Compatibility Statement

Series.index The index (axis labels) of the Series. Multiple indices are not supported.
Series.values Return Series as a DolphinDB vector.

Conversion

DolphinDB pandas currently supports the following functions for conversion:

Function

Description

Compatibility Statement

Series.astype(dtype[]) Cast a pandas object to a specified dtype. Parameters copy and errors are currently not supported.
Series.copy() Copy the data and indices of the calling object. Parameter deep is currently not supported.
Series.bool() Return the Boolean scalar value presented in the Series.
Series.to_list() Return a list of the Series values.

Indexing / Iteration

DolphinDB pandas currently supports the following functions for indexing or iteration:

Function

Description

Compatibility Statement

Series.get(key) Get the item from the object for a given key. Series.get(None) or Series.get(ddb.NULL) returns None.
Series.at Access a single value by label. When using at[i]=val to change an item, if the data types of val and the Series differ, an attempt will be made to convert the Series type. If the conversion fails, an error will be raised. Accessing a lazy Series with the Series.at method returns a Series.
Series.iat Access a single value by integer position. Same as above.
Series.loc Access a group of rows and columns by label(s) or a Boolean array. Same as above.
Series.iloc Purely integer-location based indexing for selection by position. Same as above.
Series.keys() Return alias for index.
Series.pop(item) Drop items from the Series and return the dropped items.
Series.item() Return the scalar value presented in the Series.
Series.xs(key[, axis, level, drop_level]) Return a cross-section from the Series for the given key value.

Binary Operator Functions

DolphinDB pandas supports all binary operator functions of Python pandas.Series.

Note:

  • The parameter level is not supported.

  • The parameter other in all functions only supports scalar, DolphinDB vector, list, and Series.

  • If the parameter other in eq is a scalar, the parameter fill_value cannot be specified.

  • The parameter func in combine only supports DolphinDB's built-in functions and does not support user-defined functions.

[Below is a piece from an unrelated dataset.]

[-5.76, 9.36, 28.57], [-0.86, 7.87, 28.64], [-0.42, 9.52, 28.59], [-6.16, 3.54, 29.06], [-2.67, 3.45, 29.11], [-6.79, 5.06, 29.46], [-0.67, 10.91, 29.54], [-1.73, 5.97, 29.74], [-5.54, 0.39, 30.05], [-5.14, 2.92, 30.42], [-2.95, 1.69, 31.26], [-3.45, 3.29, 30.72], [-3.06, 4.78, 31.5], [-11.57, 4.91, 7.19], [-11.07, 6.24, 8.09], [-11.31, 7.94, 8.16], [-9.26, 6.27, 8.33], [-9.02, 8.78, 8.83], [-12.67, 3.47, 8.78], [-13.95, 9.88, 8.97], [-7.54, 4.21, 9.39], [-11.85, 5.78, 9.72], [-8.29, 5.71, 9.71], [-14.15, 11.19, 10.02], [-13.64, 1.54, 9.92], [-8.74, 11.29, 10.23], [-7.64, 7.2, 10.29], [-12.6, 8.19, 10.43], [-8.9, 2.57, 10.73], [-10.34, 9.14, 10.97], [-9.33, 5.19, 11.09], [-11.39, 3.41, 11.06], [-11.12, 5.12, 11.2], [-9.71, 10.61, 11.6], [-13.38, 10.7, 11.59], [-10.36, 0.72, 12.22], [-11.47, 6.29, 12.39], [-12.52, 1.75, 12.55], [-8.98, 7.37, 12.63], [-7.81, 2.7, 12.83], [-8.65, 10.08, 12.95], [-13.71, 8.38, 13.13], [-14.07, 10.05, 13.12], [-7.51, 3.97, 13.94], [-7.88, 5.65, 13.95], [-12.94, 3.94, 14.12], [-13.76, 11.3, 14.27], [-12.61, 6.62, 14.47], [-9.0, 0.94, 14.53], [-10.11, 7.64, 14.78], [-11.18, 1.98, 14.92], [-8.26, 3.38, 15.47], [-11.89, 3.43, 15.49], [-10.48, 8.88, 15.9], [-10.16, 10.56, 15.92], [-12.27, 8.8, 16.06], [-11.25, 4.91, 16.08], [-9.0, 5.83, 16.45], [-12.57, 0.18, 16.45], [-13.96, 6.75, 16.82], [-12.94, 2.86, 16.84], [-7.84, 1.1, 16.98], [-7.52, 2.78, 17.0], [-13.32, 8.23, 17.41], [-9.73, 8.28, 17.43], [-14.03, 9.68, 17.98], [-7.88, 4.03, 18.12], [-9.0, 10.72, 18.37], [-12.6, 5.04, 18.43], [-11.45, 0.36, 18.63], [-12.27, 7.72, 18.78], [-10.12, 6.02, 18.95], [-10.48, 7.69, 18.96], [-11.13, 1.64, 19.74], [-11.5, 3.31, 19.76], [-9.34, 1.61, 19.92], [-10.16, 8.97, 20.07], [-9.01, 4.29, 20.28], [-12.69, 9.92, 20.33], [-13.73, 5.31, 20.58], [-7.65, 10.96, 20.72], [-11.88, 1.05, 21.28], [-8.29, 1.1, 21.3], [-14.1, 6.55, 21.71], [-13.78, 8.23, 21.73], [-8.67, 6.47, 21.86], [-7.65, 2.58, 21.89], [-12.62, 3.5, 22.26], [-9.04, 9.15, 22.26], [-10.36, 4.42, 22.62], [-9.34, 0.53, 22.65], [-11.53, 10.08, 22.78], [-11.14, 0.45, 22.81], [-9.72, 5.9, 23.21], [-13.35, 5.95, 23.24], [-10.43, 7.35, 23.79], [-11.5, 1.69, 23.93], [-12.62, 8.39, 24.18], [-9.01, 2.71, 24.23], [-7.92, 9.34, 24.44], [-8.68, 5.39, 24.59], [-13.74, 3.68, 24.75], [-14.1, 5.36, 24.77], [-7.61, 10.56, 25.61], [-7.9, 0.92, 25.63], [-13.04, 10.57, 25.76], [-13.81, 6.64, 25.89], [-12.59, 1.98, 26.07], [-9.14, 7.57, 26.13], [-10.11, 3.04, 26.34], [-11.29, 8.61, 26.57], [-8.32, 9.89, 27.13], [-12.02, 10.05, 27.14], [-10.46, 4.21, 27.53], [-10.19, 5.92, 27.7], [-12.25, 4.16, 27.61], [-11.34, 0.21, 27.77], [-9.07, 1.08, 28.25], [-12.73, 6.8, 27.97], [-13.96, 2.16, 28.44], [-13.04, 9.39, 28.48], [-7.94, 7.73, 28.83], [-7.58, 9.4, 28.71], [-13.28, 3.65, 29.0], [-9.71, 3.55, 29.0], [-14.09, 5.13, 29.26], [-7.82, 10.7, 29.77], [-8.93, 5.81, 29.99], [-12.66, 0.56, 30.0], [-12.28, 3.17, 30.37], [-10.32, 1.32, 30.48], [-10.48, 3.02, 30.61], [-9.84, 4.23, 31.6], [-9.94, 10.78, 46.57], [-8.44, 1.37, 45.12], [-12.75, 1.35, 45.21], [-6.5, 10.8, 45.01], [-11.11, 10.78, 43.93], [-1.14, 10.76, 43.23], [-9.33, 1.37, 42.65], [-13.45, 1.35, 42.62], [-4.23, 1.34, 42.2], [-12.02, 3.25, 41.24], [-2.84, 10.77, 40.83], [-6.98, 10.76, 40.72], [-0.73, 1.36, 40.25], [-5.18, 1.34, 39.48], [-9.65, 1.32, 38.71], [-3.51, 10.79, 38.24], [-7.66, 10.74, 38.15], [-12.99, 10.74, 37.76], [-6.18, 1.34, 36.77], [-11.36, 1.18, 36.37], [-1.06, 1.34, 35.64], [-9.35, 10.73, 35.73], [-13.74, 10.47, 35.08], [-4.03, 3.21, 34.31], [-12.15, 1.32, 33.83], [-2.57, 1.3, 33.15], [-0.36, 3.17, 32.44], [-9.89, 3.24, 46.57], [-8.46, 5.14, 45.12], [-12.77, 5.12, 45.21], [-6.45, 3.26, 45.01], [-11.06, 3.24, 43.93], [-1.09, 3.22, 43.23], [-9.35, 5.14, 42.65], [-13.47, 5.12, 42.62], [-4.25, 5.11, 42.2], [-12.04, 7.02, 41.24], [-2.79, 3.23, 40.83], [-6.93, 3.22, 40.72], [-0.75, 5.13, 40.25], [-5.21, 5.11, 39.48], [-9.68, 5.09, 38.71], [-3.46, 3.22, 38.24], [-7.62, 3.22, 38.14], [-12.85, 3.2, 37.63], [-6.19, 5.12, 36.76], [-11.39, 5.25, 36.35], [-1.26, 5.11, 36.04], [-9.4, 3.22, 35.81], [-13.69, 3.56, 35.0], [-4.09, 6.95, 33.82], [-11.95, 5.22, 33.71], [-2.05, 5.09, 33.43], [-0.31, 7.05, 32.36], [-9.92, 7.01, 46.57], [-8.49, 8.91, 45.12], [-12.79, 8.89, 45.21], [-6.48, 7.03, 45.01], [-11.09, 7.01, 43.93], [-1.11, 6.99, 43.23], [-9.37, 8.91, 42.65], [-13.5, 8.89, 42.62], [-4.28, 8.88, 42.2], [-12.07, 10.79, 41.24], [-2.82, 7.0, 40.83], [-6.95, 6.99, 40.72], [-0.78, 8.9, 40.25], [-5.23, 8.88, 39.48], [-9.7, 8.86, 38.71], [-3.51, 6.99, 38.25], [-7.64, 6.99, 38.14], [-12.95, 6.99, 37.75], [-6.19, 8.88, 36.77], [-11.44, 8.86, 36.39], [-1.23, 8.82, 36.24], [-9.32, 7.04, 35.71], [-13.81, 7.0, 35.03], [-4.27, 10.52, 33.6], [-11.99, 8.83, 33.73], [-2.03, 8.68, 33.73], [-0.59, 10.69, 32.54]], "relaxed_positions_A": [[-4.35, 4.91, 7.19], [-3.85, 6.24, 8.09], [-4.09, 7.94, 8.16], [-2.04, 6.27, 8.33], [-1.8, 8.78, 8.83], [-5.45, 3.47, 8.78], [-6.73, 9.88, 8.97], [-0.32, 4.21, 9.39], [-4.63, 5.78, 9.72], [-1.08, 5.71, 9.71], [-6.93, 11.19, 10.02], [-6.42, 1.54, 9.92], [-1.52, 11.29, 10.23], [-0.43, 7.2, 10.29], [-5.38, 8.19, 10.43], [-1.68, 2.57, 10.73], [-3.12, 9.14, 10.97], [-2.11, 5.19, 11.09], [-4.17, 3.41, 11.06], [-3.9, 5.12, 11.2], [-2.49, 10.61, 11.6], [-6.16, 10.7, 11.59], [-3.14, 0.72, 12.22], [-4.25, 6.29, 12.39], [-5.3, 1.75, 12.55], [-1.76, 7.37, 12.63], [-0.59, 2.7, 12.83], [-1.43, 10.08, 12.95], [-6.49, 8.38, 13.13], [-6.85, 10.05, 13.12], [-0.3, 3.97, 13.94], [-0.66, 5.65, 13.95], [-5.72, 3.94, 14.12], [-6.54, 11.3, 14.27], [-5.39, 6.62, 14.47], [-1.78, 0.94, 14.53], [-2.89, 7.64, 14.78], [-3.96, 1.98, 14.92], [-1.04, 3.38, 15.47], [-4.67, 3.43, 15.49], [-3.26, 8.88, 15.9], [-2.94, 10.56, 15.92], [-5.05, 8.8, 16.06], [-4.03, 4.91, 16.08], [-1.78, 5.83, 16.45], [-5.35, 0.18, 16.45], [-6.74, 6.75, 16.82], [-5.72, 2.86, 16.84], [-0.62, 1.1, 16.98], [-0.3, 2.78, 17.0], [-6.1, 8.23, 17.41], [-2.51, 8.28, 17.43], [-6.81, 9.68, 17.98], [-0.67, 4.03, 18.12], [-1.78, 10.72, 18.37], [-5.39, 5.04, 18.43], [-4.23, 0.36, 18.63], [-5.06, 7.72, 18.78], [-2.9, 6.02, 18.95], [-3.26, 7.69, 18.96], [-3.92, 1.64, 19.74], [-4.28, 3.31, 19.76], [-2.12, 1.61, 19.92], [-2.95, 8.97, 20.07], [-1.79, 4.29, 20.28], [-5.47, 9.92, 20.33], [-6.51, 5.31, 20.58], [-0.43, 10.96, 20.72], [-4.66, 1.05, 21.28], [-1.07, 1.1, 21.3], [-6.88, 6.55, 21.71], [-6.56, 8.23, 21.73], [-1.45, 6.47, 21.86], [-0.43, 2.58, 21.89], [-5.4, 3.5, 22.26], [-1.83, 9.15, 22.26], [-3.15, 4.42, 22.62], [-2.12, 0.53, 22.65], [-4.31, 10.08, 22.78], [-3.92, 0.45, 22.81], [-2.5, 5.9, 23.21], [-6.13, 5.95, 23.24], [-3.22, 7.35, 23.79], [-4.28, 1.69, 23.93], [-5.4, 8.39, 24.18], [-1.79, 2.71, 24.23], [-0.7, 9.34, 24.44], [-1.46, 5.39, 24.59], [-6.52, 3.68, 24.75], [-6.88, 5.36, 24.77], [-0.39, 10.62, 25.54], [-0.67, 0.99, 25.55], [-5.82, 10.57, 25.82], [-6.58, 6.64, 25.88], [-5.48, 1.91, 26.07], [-1.9, 7.61, 26.12], [-2.9, 2.97, 26.38], [-4.05, 8.62, 26.55], [-1.17, 10.01, 27.02], [-4.76, 10.04, 27.18], [-3.37, 4.16, 27.5], [-3.08, 5.86, 27.56], [-5.14, 4.07, 27.58], [-4.08, 0.2, 27.85], [-1.74, 1.21, 28.01], [-5.56, 6.78, 28.0], [-6.8, 2.05, 28.4], [-5.76, 9.36, 28.52], [-0.86, 7.86, 28.61], [-0.42, 9.52, 28.59], [-6.21, 3.57, 28.95], [-2.71, 3.5, 29.06], [-6.9, 5.09, 29.29], [-0.66, 10.91, 29.54], [-1.78, 5.96, 29.69], [-5.47, 0.44, 30.08], [-5.23, 3.01, 30.33], [-3.08, 1.66, 31.1], [-3.52, 3.3, 30.67], [-3.14, 4.8, 31.43], [-11.57, 4.91, 7.19], [-11.07, 6.24, 8.09], [-11.31, 7.94, 8.16], [-9.26, 6.27, 8.33], [-9.02, 8.78, 8.83], [-12.67, 3.47, 8.78], [-13.95, 9.88, 8.97], [-7.54, 4.21, 9.39], [-11.85, 5.78, 9.72], [-8.29, 5.71, 9.71], [-14.15, 11.19, 10.02], [-13.64, 1.54, 9.92], [-8.74, 11.29, 10.23], [-7.64, 7.2, 10.29], [-12.6, 8.19, 10.43], [-8.9, 2.57, 10.73], [-10.34, 9.14, 10.97], [-9.33, 5.19, 11.09], [-11.39, 3.41, 11.06], [-11.12, 5.12, 11.2], [-9.71, 10.61, 11.6], [-13.38, 10.7, 11.59], [-10.36, 0.72, 12.22], [-11.47, 6.29, 12.39], [-12.52, 1.75, 12.55], [-8.98, 7.37, 12.63], [-7.81, 2.7, 12.83], [-8.65, 10.08, 12.95], [-13.71, 8.38, 13.13], [-14.07, 10.05, 13.12], [-7.51, 3.97, 13.94], [-7.88, 5.65, 13.95], [-12.94, 3.94, 14.12], [-13.76, 11.3, 14.27], [-12.61, 6.62, 14.47], [-9.0, 0.94, 14.53], [-10.11, 7.64, 14.78], [-11.18, 1.98, 14.92], [-8.26, 3.38, 15.47], [-11.89, 3.43, 15.49], [-10.48, 8.88, 15.9], [-10.16, 10.56, 15.92], [-12.27, 8.8, 16.06], [-11.25, 4.91, 16.08], [-9.0, 5.83, 16.45], [-12.57, 0.18, 16.45], [-13.96, 6.75, 16.82], [-12.94, 2.86, 16.84], [-7.84, 1.1, 16.98], [-7.52, 2.78, 17.0], [-13.32, 8.23, 17.41], [-9.73, 8.28, 17.43], [-14.03, 9.68, 17.98], [-7.88, 4.03, 18.12], [-9.0, 10.72, 18.37], [-12.6, 5.04, 18.43], [-11.45, 0.36, 18.63], [-12.27, 7.72, 18.78], [-10.12, 6.02, 18.95], [-10.48, 7.69, 18.96], [-11.13, 1.64, 19.74], [-11.5, 3.31, 19.76], [-9.34, 1.61, 19.92], [-10.16, 8.97, 20.07], [-9.01, 4.29, 20.28], [-12.69, 9.92, 20.33], [-13.73, 5.31, 20.58], [-7.65, 10.96, 20.72], [-11.88, 1.05, 21.28], [-8.29, 1.1, 21.3], [-14.1, 6.55, 21.71], [-13.78, 8.23, 21.73], [-8.67, 6.47, 21.86], [-7.65, 2.58, 21.89], [-12.62, 3.5, 22.26], [-9.04, 9.15, 22.26], [-10.36, 4.42, 22.62], [-9.34, 0.53, 22.65], [-11.53, 10.08, 22.78], [-11.14, 0.45, 22.81], [-9.72, 5.9, 23.21], [-13.35, 5.95, 23.24], [-10.43, 7.35, 23.79], [-11.5, 1.69, 23.93], [-12.62, 8.39, 24.18], [-9.01, 2.71, 24.23], [-7.92, 9.34, 24.44], [-8.68, 5.39, 24.59], [-13.74, 3.68, 24.75], [-14.1, 5.36, 24.77], [-7.62, 10.58, 25.6], [-7.91, 0.94, 25.57], [-13.04, 10.57, 25.74], [-13.8, 6.65, 25.86], [-12.59, 1.98, 26.09], [-9.12, 7.58, 26.18], [-10.1, 3.06, 26.32], [-11.29, 8.62, 26.53], [-8.32, 9.93, 27.12], [-12.02, 10.05, 27.12], [-10.45, 4.23, 27.52], [-10.2, 5.94, 27.69], [-12.24, 4.15, 27.58], [-11.33, 0.22, 27.73], [-9.07, 1.11, 28.23], [-12.72, 6.8, 27.97], [-13.93, 2.15, 28.41], [-13.04, 9.4, 28.46], [-7.98, 7.78, 28.79], [-7.57, 9.44, 28.7], [-13.29, 3.66, 28.96], [-9.69, 3.58, 28.98], [-14.15, 5.12, 29.14], [-7.78, 10.78, 29.73], [-8.95, 5.85, 30.05], [-12.68, 0.59, 30.02], [-12.25, 3.22, 30.32], [-10.34, 1.32, 30.41], [-10.47, 3.01, 30.58], [-9.81, 4.19, 31.6], [-10.12, 10.59, 46.5], [-8.62, 1.17, 45.04], [-12.93, 1.16, 45.13], [-6.68, 10.61, 44.94], [-11.29, 10.59, 43.85], [-1.32, 10.57, 43.15], [-9.51, 1.18, 42.58], [-13.63, 1.16, 42.55], [-4.41, 1.14, 42.13], [-12.2, 3.06, 41.16], [-3.02, 10.58, 40.75], [-7.16, 10.56, 40.64], [-0.91, 1.17, 40.17], [-5.37, 1.14, 39.4], [-9.83, 1.13, 38.64], [-3.69, 10.59, 38.16], [-7.84, 10.55, 38.05], [-13.14, 10.54, 37.65], [-6.32, 1.14, 36.66], [-11.55, 1.15, 36.35], [-1.26, 1.09, 35.57], [-9.56, 10.56, 35.67], [-13.9, 10.16, 35.0], [-4.27, 3.12, 34.17], [-12.28, 1.12, 33.78], [-2.59, 1.46, 33.1], [-0.43, 3.03, 32.3], [-10.07, 3.05, 46.5], [-8.65, 4.94, 45.04], [-12.95, 4.93, 45.13], [-6.64, 3.07, 44.94], [-11.24, 3.05, 43.85], [-1.27, 3.03, 43.15], [-9.53, 4.95, 42.58], [-13.65, 4.93, 42.55], [-4.43, 4.91, 42.13], [-12.23, 6.83, 41.16], [-2.97, 3.04, 40.75], [-7.11, 3.02, 40.64], [-0.93, 4.94, 40.17], [-5.39, 4.91, 39.4], [-9.86, 4.9, 38.64], [-3.63, 3.02, 38.16], [-7.78, 3.03, 38.04], [-13.14, 3.0, 37.64], [-6.33, 4.93, 36.68], [-11.59, 4.91, 36.31], [-1.44, 4.91, 36.01], [-9.51, 3.03, 35.67], [-13.86, 3.37, 34.94], [-4.27, 6.77, 33.82], [-12.08, 5.0, 33.64], [-2.12, 5.02, 33.37], [-0.27, 6.81, 32.29], [-10.1, 6.82, 46.5], [-8.67, 8.71, 45.04], [-12.97, 8.7, 45.13], [-6.66, 6.84, 44.94], [-11.27, 6.82, 43.85], [-1.29, 6.8, 43.15], [-9.56, 8.72, 42.58], [-13.68, 8.7, 42.55], [-4.46, 8.68, 42.13], [-12.25, 10.6, 41.16], [-3.0, 6.81, 40.75], [-7.13, 6.79, 40.64], [-0.96, 8.71, 40.17], [-5.41, 8.68, 39.4], [-9.88, 8.67, 38.64], [-3.68, 6.8, 38.17], [-7.81, 6.81, 38.05], [-13.1, 6.76, 37.69], [-6.35, 8.69, 36.66], [-11.59, 8.62, 36.32], [-1.43, 8.57, 36.15], [-9.51, 6.78, 35.66], [-13.94, 6.76, 34.98], [-4.13, 10.36, 33.14], [-12.1, 8.58, 33.65], [-2.12, 8.31, 33.59], [-0.78, 10.53, 32.57]], "largest_force_eV_per_A": 0.084}, "notes_on_the_results": {"warnings": ["SrGeO₃'s bare levels, and so the dipole, are those of its partly filled plane, and may be far from a real surface's. So may the line-up, where the crystals hardly bond."]}, "run_times": ["structure search with the learned potential PET-MAD and D3 (321 atoms): 958 s on 16 vCPUs (AMD EPYC).", "r²SCAN+rVV10 potentials and edges of a bulk crystal in our DFT code (30 atoms): 19 s on 16 vCPUs (AMD EPYC).", "HSE06 band edges of a bulk crystal in our DFT code (30 atoms): 25 s on 60 vCPUs (Intel Xeon).", "r²SCAN+rVV10 relaxation of a slab in our DFT code (321 atoms): 2,804 s on 60 vCPUs (AMD EPYC).", "r²SCAN+rVV10 single point of a slab in our DFT code, 2 runs (240 to 321 atoms): 361 to 566 s each on 60 vCPUs (AMD EPYC, Intel Xeon).", "r²SCAN+rVV10 relaxation of a slab in our DFT code, 2 runs (81 to 240 atoms): 296 to 1,235 s each on 16 vCPUs (AMD EPYC).", "r²SCAN+rVV10 single point of a slab in our DFT code (81 atoms): 230 s on 16 vCPUs (AMD EPYC)."]}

Function Application / GroupBy / Window

The parameter func of the following functions can only be built-in functions of pandas and user-defined functions (lambda expressions included). The parameter **kwargs is currently not supported.

Function

Compatibility Statement

Series.apply(func[, args]) The parameter convert_dtype is not supported.
Series.agg(func) The parameter axis is not supported.
Series.aggregate(func) The parameter axis is not supported.
Series.transform(func) The parameter axis is not supported.
Series.groupby(by,dropna=True) Parameters axis, level, as_index, sort, group_keys, squeeze,and observed are not supported.
rolling Parameters center, win_type, on, axis, closed, step, and method are not supported.
ewm Parameters ignore, axis, times, and method are not supported.
map The parameter arg cannot be specified as a Series.

Computations / Descriptive Statistics

DolphinDB pandas supports the following functions related to computations / descriptive stats of Python pandas.Series: abs, all, any, autocorr, between, corr, count, cov, diff, kurt, kurtosis, mad, max, mean, median, min, mode, nlargest, nsmallest, prod, sem, skew, std, sum, var, unique, nunique, is_unique, is_monotonic_increasing, is_monotonic_decreasing, value_counts.

Note:

  • Parameters axis, skipna, bool_only, fill_value, min_count, and ddof are not supported by all functions.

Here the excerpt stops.